Why Sammy Can’t Blog

I have been remiss in blogging for several weeks, in spite of my best intentions. I had a good run for seventeen days. I accidentally broke the streak when I wrote a post but forgot to publish it before bed. That set the stage for skipping a day, then two, and then two weeks went by in the beat of a hummingbird’s wings.

In spite of what this lapse suggests, blogging is important to me. That’s why I keep coming back to it.

I write at least one entry in my journal every morning. That exercise limbers up my mind. Often, those entries are not good writing, but the discipline of doing it prepares me for other forms of writing. Sometimes an entry helps me work through a scene I’m struggling with in my fiction. Sometimes I write about work problems and find a solution that way, or at least come to understand the problem better so that I can solve it later. Rarely, I can revise an entry for a blog post. (That’s how “Letters” began.) That’s never the intention, though. When I sit down at my keyboard with a cup of coffee at hand each morning, I am writing for an audience of one, and that one is myself.

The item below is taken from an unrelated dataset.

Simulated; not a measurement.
{"formula": "Sr2ZnAs2", "space_group": "Cmc2_1", "property": "piezoelectric response", "method": {"name": "r²SCAN+rVV10, from the Berry phases and stresses of strained cells, the Born charges and the vibrations at Γ, at 0 K, with the response to a field in r²SCAN", "program": "dft", "known_error": "In our tests of r²SCAN on three crystals like wurtzite, d₃₃ was 2 to 20% from the measured one, and a soft crystal's coefficients, or those whose electrons' and atoms' parts largely cancel, can be much further off."}, "notes": ["The coefficients are the independent ones of one domain, in Voigt's notation, with x along a and y in the plane of a and b. e is for a held strain, and d for a free crystal. Both change sign in the inverted crystal."], "caution": "The crystal's structure or ground state is in some doubt; see the notes after the results.", "structure": {"cell": {"a": 4.323, "b": 16.443, "c": 7.539}, "sites": [["Sr", "4a", 0, 0.0326, 0], ["Sr", "4a", 0, 0.2065, 0.3288], ["Zn", "4a", 0, 0.4075, 0.1462], ["As", "4a", 0, 0.1659, 0.7259], ["As", "4a", 0, 0.4372, 0.7949]], "relaxed_in": "r²SCAN+rVV10", "starting_structure": "a calculated one from the Open Quantum Materials Database"}, "values": {"largest_longitudinal_e_C_per_m2": 0.92, "largest_longitudinal_d_pC_per_N": 29.6, "largest_shear_d_pC_per_N": 46.6, "size_of_hydrostatic_d_pC_per_N": 3.3, "largest_longitudinal_g_mV_m_per_N": 146, "largest_thickness_coupling_k2_percent": 8.0, "largest_shear_thickness_coupling_k2_percent": 19.2, "largest_clamped_film_e31f_C_per_m2": 1.37, "largest_harvesting_figure_GPa": 11.2, "e_C_per_m2": {"e15": -0.08, "e24": -0.47, "e31": -0.02, "e32": -0.84, "e33": 0.92}, "d_pC_per_N": {"d15": -2.2, "d24": -18.9, "d31": -0.6, "d32": -25.7, "d33": 29.6}, "elastic_constants_GPa": {"C11": 108, "C12": 32.3, "C13": 29.9, "C22": 73.6, "C23": 36.2, "C33": 63.2, "C44": 25.1, "C55": 38.4, "C66": 39.0}}, "ground_state": {"method": "r²SCAN+rVV10", "program": "dft", "energy_above_hull_meV_per_atom": 5, "magnetic_order": "none"}, "notes_on_the_results": {"notes": ["The longitudinal e is largest in size along c, at +0.92 C/m². Of that, +0.23 comes from the electrons with the atoms held, and +0.69 from the atoms' shifts.", "A plate's most nearly longitudinal thickness vibration has a coupling k² of up to 8.0%, with the plate's normal along c. Along it, the static permittivity with the cell held is 17.4, and the stiffness against stretching is 63 GPa. A shear thickness vibration's k² is up to 19.2%, with the normal along (x, y, z) = (0.00, 0.53, 0.85). Its motion is along (x, y, z) = (0.00, 0.79, −0.61), with an e of 0.79 C/m² in size and a stiffness at zero field of 17.2 GPa. The static permittivity along that normal is 17.3.", "In a film that its substrate holds in the plane, the transverse coefficient e₃₁,f, which is the charge on its faces for a stretch in the plane, is up to 1.37 C/m² in size, with the film's normal along c. With that normal, e₃₁,f is −1.37 C/m² for a stretch along (x, y, z) = (0.00, 1.00, 0.00), against −0.45 for one across that. Of the −1.37, −0.19 comes from the electrons with the atoms held, and −1.18 from the atoms' shifts. The harvesting figure e₃₁,f²/ε is up to 11.2 GPa, with the normal along c, where the film's relative permittivity is 18.9.", "In size, the largest longitudinal d is 29.6 pC/N, along c. The largest voltage coefficient g of a plate with electrodes on its faces, which is d over the free crystal's permittivity, both along its normal, is 146 mV m/N, along c. The largest shear coefficient of any cut is 46.6 pC/N in size, with the field along (x, y, z) = (0.00, 0.54, 0.84), and the shear in a plane that contains the field. The hydrostatic coefficient, which is the polarisation that an equal pressure on all sides gives, is 3.3 pC/N in size. For a field along the polar axis, in whichever sense gives the larger result, the least of the three principal strain coefficients is −25.7 pC/N.", "The remaining notes are on the crystal's structure and ground state.", "The crystal lies 5 meV per atom above another structure of this formula, one built by analogy with a form of Ba₂ZnAs₂, in space group Ibam.", "At its size, the gap in r²SCAN+rVV10 is typically 20 to 40% too narrow, by our tests, and can be under half the real one."]}, "run_times": {"this_property": ["r²SCAN+rVV10 finite-difference Γ-point phonons with their ground state (10 atoms, 80 k-points): 73 s on 16 vCPUs (AMD EPYC).", "r²SCAN DFPT permittivity and Born charges with their ground state (10 atoms, 80 k-points, 270-point k-mesh for the density and further k-points of its own for the field's response): 2.1 min on 16 vCPUs (AMD EPYC).", "r²SCAN+rVV10 single point with Berry-phase polarisation, 7 runs (10 atoms, 726 k-points): 26 to 55 s each on 16 vCPUs (AMD EPYC), summing to 4.9 min.", "Together these used 2.2 vCPU-hours."]}}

I like the idea of blogging because I crave a different type of discipline. In the journal, I allow my thoughts to wander wherever they will. With blogging, I want to channel my thought into a specific topic and construct a coherent narrative or argument. Publishing that effort forces me to be accountable to an external audience.

Why do I struggle to do it, if it’s so important and I want to do it?

Fatigue plays a large role. I haven’t been sleeping well for the past few weeks, which means I start each day with limited energy reserves. I reserve mornings for writing fiction. I spend my workdays engaged in cognitive labor. By the time evening rolls around, I don’t have a lot of mental energy left to spend.

I don’t know how to solve my sleep problem. If I did, I would have solved it already. But I’ll keep experimenting until I find the solution. Until then, I’ll blog as often as I can muster the energy.